Loving ElementTree | infix.se

Loving ElementTree

By Filip Salomonsson; published on May 24, 2006.

I've been using ElementTree for about a year and a half, and I am madly in love with it.

I'm not one of those XML wonks who cheeringly throw angle brackets around whenever they get the chance; my relationship with XML consists mostly of parsing existing documents and doing fun stuff with what they hold.

How do I love thee? Let me count the ways..

Whether I'm extracting data from several-hundred-megabyte linguistically annotated corpora or headers from a XHTML document or whatnot, there are basically three things, or groups of things, in ElementTree that really turns my XML frown upside down.

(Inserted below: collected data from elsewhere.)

Benchmark for Mn (I-43m)

Density: calculated: r²SCAN 6.38 g/cm³ | measured: 7.4 g/cm³ (293 K); 7.43 g/cm³; 7300 kg/m³, or 7.3 g/cm³ (complex cubic, 293 K)
Grüneisen parameter at 300 K: calculated: r²SCAN 1.22 | measured: 2.42 (expansion)
Volume: calculated: MEAM (force field) 12.44 Å³/atom; r²SCAN 14.3 Å³/atom; PET-OMat-S (machine-learned potential) 11.15 Å³/atom | measured: 12.20 Å³/atom (diffraction); 12.21 Å³/atom (298 K, diffraction)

In4Br7 (R-3m): calculated and measured properties

### Volume
| source | value | notes |
|---|---|---|
| lab | 35.09 Å³/atom | diffraction |
| PBEsol | 34 Å³/atom | calculated |
| r2SCAN | 36.2 Å³/atom | calculated |
| PET-MAD-S 1.6 (machine-learned potential) | 36.04 Å³/atom | calculated |
| LDA | 32.12 Å³/atom | calculated |
| r2SCAN+rVV10 | 34.18 Å³/atom | calculated |

### Lattice constant c
| source | value | notes |
|---|---|---|
| lab | 46.577 Å | diffraction |
| r2SCAN | 47.07 Å | calculated |

### Lattice constant a
| source | value | notes |
|---|---|---|
| lab | 7.577 Å | diffraction |
| r2SCAN | 7.656 Å | calculated |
C10H5FO3 (P-1): calculated and measured properties

### Volume
| source | value | notes |
|---|---|---|
| expt. | 10.53 Å³/atom | 293 K, diffraction |
| r2SCAN+rVV10 | 9.67 Å³/atom | calculated |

How well do first-principles methods describe Ba7Ga4As9 (Pmmn)?

### Density
| source | value | notes |
|---|---|---|
| r2SCAN+rVV10 | 5.42 g/cm³ | calculated |
| expt. | 5.4 g/cm³ | orthorhombic, single crystal, calculated from X-ray cell |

  1. The iterparse function is absolutely wonderful. I would marry it if I could. For any kind of bulk processing - like extracting links from a web page or converting an entire corpus to a different format - it's often the only tool I need. Whenever I just need to do X for every element of type Y, iterparse does it, and brilliantly so.
  2. The findall method and its find* compadres support basic XPath expressions to select elements or groups of elements in a tree. When I need to be a little more picky about which elements to process, these guys will do the job.
  3. I used to hate processing HTML, simply because it's usually an utterly inprocessible pile of markup dung, but the TidyHTMLTreeBuilder in elementtidy hooks into Tidy and spits out a nice tree, pretty much no matter what kind of hellish HTML I throw at it.

It's really fast

I'm quite impressed by the speed of ElementTree (or, more specifically, cElementTree). Sure, when I'm racing through a 200 MB corpus, doing some actual processing of pretty much every single element, it takes more than a few seconds. But it's fast. Really fast.

In the web crawler I'm working on, TidyHTMLTreeBuilder extracts URLs from up to a few thousand HTML documents per minute. Before I've even started wondering what it's doing, it's done.

Going the other way

Like I said, when it comes to XML, I much more of a consumer than a producer, but of course there are times when I need to churn out some of that extensible markup as well. And it's nothing short of a breeze with ElementTree. I toyed around with some RSS/Atom generation recently, and it was so easy I thought I was doing it wrong.

One thing amiss

I'm not sure I'm not just missing something really obvious, but I seem to miss a one-shot way to create elements with simple text contents, like <title>Foo</title>. I always find myself adding a TextElement function in such cases:

def TextElement(tag, text, *args, **kwargs):
    elem = Element(tag, *args, **kwargs)
    elem.text = text
    return elem

But I guess I can live with that.